Professor Pettigrew conducted an experiment in which he duplicated the phantom light phenomenon. He chose a night with the right weather conditions and drove about 10 kilometers away. Although he was beyond their view, six witnesses saw the car lights floating above the horizon. Many other people saw an even more spectacular illusion the following morning when they witnessed a whole mountain range floating above the ground. In 2003, Pettigrew published his findings in his paper, “The Min Min light and the Fata Morgana: An optical account of a mysterious Australian phenomenon.”
Are the Min Min Lights a Fata Morgana?
Professor Pettigrew hypothesized that the Min Min lights are a type of mirage — a Fata Morgana. This optical illusion sometimes occurs when a warm layer of air traps a layer of dense cold air underneath it. Then when light passes through the two layers, the light bends or refracts. Since it is optically tricky for humans to identify bent light, it’s easy for someone to believe that the image they see is a ghost or spirit orb. In a Fata Morgana, the image floats above the horizon or directly in front of the observer. This phenomenon is what causes the phantom ship encounter, which can be frightening for many people.
Wonderful during the day, such Fata Morgana can be terrifying at night when a single light source gives no hint that it is actually part of a mirage emanating from a great distance. Even hardened Outback observers can break down when they are unable to interpret the unusual optical properties of the light in terms of their own, very different, past experiences.
Related: Solving the Ball Lightning Mystery
Ghostly Lights Around the World
Phenomena of phantom lights aren’t unique to Australia. Many other countries have folklore about ghost lights, fairy lights, will-o’-the-wisp, or ignis fatuus. Will-o’-the-wisps are mysterious lights that Celtic peoples of Ireland, Scotland, England, Wales observed. Unlike the Min Min lights, the will-o’-wisps appear mostly around wet grounds such as bogs and swamps. Some people think they are fairies or spirits. Interestingly, the jack-o’-lantern story resulted from the will-o’-the-wisp because the lights resemble a lantern moving by itself through the darkness.
In Mexico, there is a type of light similar to the ghost orbs of Boulia that locals believe are the souls of witches. They call these brujas. In the South American countries of Argentina and Uruguay, the ghost lights are luz mala meaning evil light. Luz mala is a rural phenomenon, similar to the Australian lights. However, the residents dread them and have incorporated them into many myths.
Proponents of natural theories suggest that the phantom lights result from gaseous releases from the earth — such as those often seen at graveyards — or glowing insects like fireflies. Fringe theorists support the UFO and paranormal avenues (ghosts, spirits, fairies).

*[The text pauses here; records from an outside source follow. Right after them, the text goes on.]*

- Au$_{2}$La$_{6}$Zn in C2/m: ML-r2SCAN meta-GGA Debye temperature 151 K
- AlLa$_{2}$Se$_{5}$ in Pmc2$_{1}$: ML-r²SCAN+rVV10 Debye temperature 259 K
- IrNi$_{2}$Ta in I-4m2: ML-r2SCAN meta-GGA Debye temperature 379 K
- F$_{12}$Ga$_{2}$KLiRb$_{4}$ in R-3m: ML-r2SCAN meta-GGA Debye temperature 291 K
- Ir$_{2}$MgTi$_{2}$ in I4/mmm: ML-r2SCAN meta-GGA Debye temperature 292 K
- Li$_{2}$SnO$_{3}$ (lithium metastannate) in Cmcm: ML-r2SCAN meta-GGA Debye temperature 496 K
- Ca4TaAg3 in Pmm2: ML-r2SCAN meta-GGA Debye temperature 210 K
- TmRh3B in Pm-3m: ML-r2SCAN meta-GGA Debye temperature 405 K
- CaTa2Mg3 in P4/mmm: ML-r2SCAN meta-GGA Debye temperature 286 K
- Mg$_{2}$O$_{6}$OsTl in C2/c: ML-r²SCAN+U Debye temperature 385 K
- LaPt$_{2}$Rh in P-4c2: ML-r2SCAN meta-GGA Debye temperature 256 K
- Ag$_{3}$Au$_{6}$Bi$_{8}$In$_{6}$ in I4/mmm: ML-r2SCAN meta-GGA Debye temperature 126 K
- AgGa$_{2}$La$_{9}$Pd$_{9}$ in C2/m: ML-r2SCAN meta-GGA Debye temperature 174 K
- Ir$_{2}$NbTa$_{5}$ in P-4m2: ML-r2SCAN meta-GGA Debye temperature 361 K
- BrF$_{2}$RbTl$_{2}$ in P2$_{1}$/m: ML-r²SCAN+rVV10 Debye temperature 118 K
- Ba$_{2}$CaSb$_{2}$ in P-3m1: ML-r²SCAN+rVV10 Debye temperature 165 K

Estimates, from a fitted model

# ML-estimated volume per atom [Å³]
Dy0.8Tb0.2MnAu3 is 18.8
Mo0.5Pd0.5 is 14.9
S8 Sc1 Ta4 is 18.6
Mn8RuS8 is 18.6
Ho2 O5 Pt1 Sr1 is 13.4
Ga1 La1 (Cmcm) is 28
Ag1 Be3 Na7 O10 W1 is 12.7
As2 Br1 F15 is 14.7
B1 F6 H6 N2 O4 P1 (Pa-3) is 10.0
Ba1 Bi1 Rb1 is 46
BaZr0.25Sn0.75F6 is 14.9
Be4 Bi16 Br16 H12 K7 O6 is 25
TiN0.776P0.194O0.23 is 10.8
GaP2H6NO8 is 9.7
C2 Co1 Sc1 is 10.4
As4 Pb3 S16 Tl6 is 26
Ba3CrN4 is 19.6
Cu1 Mg1 S4 Zn2 is 19.8
Ba1 Ge1 O15 Se3 Y2 is 14.2
La1 Ni2 O6 P1 is 11.5
Tb5V3W6O7 is 14.3
P63/mmc Hf0.95Nb0.05 is 22
P21/c Li6ScB3O9 is 9.5
Ge6 Ni7 Sm4 is 16.7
{"formula": "CuSO3", "sg": "P21/m", "case": "Li interstitial", "xc": "ML-r2SCAN+rVV10 with HSE06 band edges", "remark": "further charges may be stable", "E(+/0) - E_VBM [eV]": 2.46}
{"formula": "WB2 in contact with ZnTe(001)", "xc": "ML-r2SCAN with HSE06 band edges", "remark": "this method failed a lab check", "electron injection barrier [eV]": 1.18}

Properties predicted by machine learning for materials that may not exist.

orthorhombic Ca5GeSb2 (No. 62) / ML-DFT-HSE06 / estimated band-gap energy: 0.85 eV
orthorhombic RbAc2AgS4 (No. 63) / ML-DFT-HSE06 / estimated band-gap energy: 2.65 eV
orthorhombic Lu2Al2Sb2O9 (No. 55) / ML-DFT-HSE06 / estimated band-gap energy: 4.07 eV
CoC5ONH5Cl2 (C2/c) / ML-DFT-HSE06 / estimated band-gap energy: 3.73 eV
Ga12Pb2O21 (P31) / ML-DFT-HSE06 / estimated band-gap energy: 2.39 eV
tetragonal Hf3Mo4S14 (No. 141) / ML-DFT-HSE06 / estimated band-gap energy: 1.12 eV
hexagonal Cd2AlPSe2 (No. 186) / ML-DFT-HSE06 / estimated band-gap energy: 2.14 eV
monoclinic Ag2ZnSnSeS3 (No. 8) / ML-DD-r²SCANH with spin-orbit coupling / estimated band-gap energy: 1.29 eV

Neural-network predictions for possibly hypothetical materials.

interface between MoRh3 and CdSe(10-10) by ML-r2SCAN with HSE06 band edges (remark: this method failed a lab check) → barrier height ΦBn -0.08 eV
Zr2ZnSiNiRh (P63/mmc, #194) by ML-HSE06 → predicted energy band gap 0.00 eV
Pt2VO6 (P42/mnm, #136) by ML-r2SCAN+U → formation energy per atom -1.34 eV per atom
BaYAuTeS2 (Cmcm, #63) by ML-r2SCAN+rVV10 → formation energy per atom -1.71 eV per atom
Y0.7La0.3O0.91N0.39 on a ML WSe2 substrate by ML-r2SCAN with hybrid band edges (remark: a learned potential made the glass; this method failed a lab check) → electron tunneling barrier 2.14 eV
interface of β-Al1.5In0.25Ga0.25O3 with β-Al1.25In0.25Ga0.5O3 (substrate: β-Al0.25Ga1.75O3(010)) by an ML model of a dielectric-dependent hybrid + spin-orbit coupling (remark: this method failed a lab check) → electron barrier from β-Al1.5In0.25Ga0.25O3 into β-Al1.25In0.25Ga0.5O3 -0.23 eV
P-3m1 Nd2O2Se(01-11) on Fm-3m BaO(100) by ML-r2SCAN+rVV10 (remark: this method failed a lab check) → work of separation W_sep 0.73 J/m2
AuGeSb2 (I-42d), Au and Sb on each other's sites, charge: 0 by ML-r2SCAN → E_f (close antisite pair) 0.87 eV
TlInTeO6 (P42nm, #102) by ML-r2SCAN (remark: without LO-TO splitting) → ω_max(Γ) 752 cm⁻¹
Hf3Mg4Zn2O12 (Pmm2, #25) by ML-r2SCAN → hole effective mass mh* 2.05 mₑ
La6WO12 (R-3, #148), Pr_La, at the chemical potential limit most favorable to the defect by ML-r2SCAN with HSE06 band edges (remark: further charges may be stable) → formation energy (EF = Eg/2) 0.02 eV
Ta4GaGeC2 (P-6m2, #187), carbon diffusion via vacancies, path: the easiest by ML-r2SCAN on a learned potential's paths → Em 3.02 eV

Visitors Seeking an Encounter
Magic exists when something defies our understanding, and many people in the Boulia region want to keep the magic of the Min Min lights alive. It’s a part of who they are. Today, the phenomenon gives a theme to the town and serves as an attraction for tourists. Although most people now know there is nothing to fear, the lights continue to be magical, and any visitor would be lucky to have a chance encounter.
Boulia is in the Outback in Central West Queensland, 184 miles south of Mount Isa.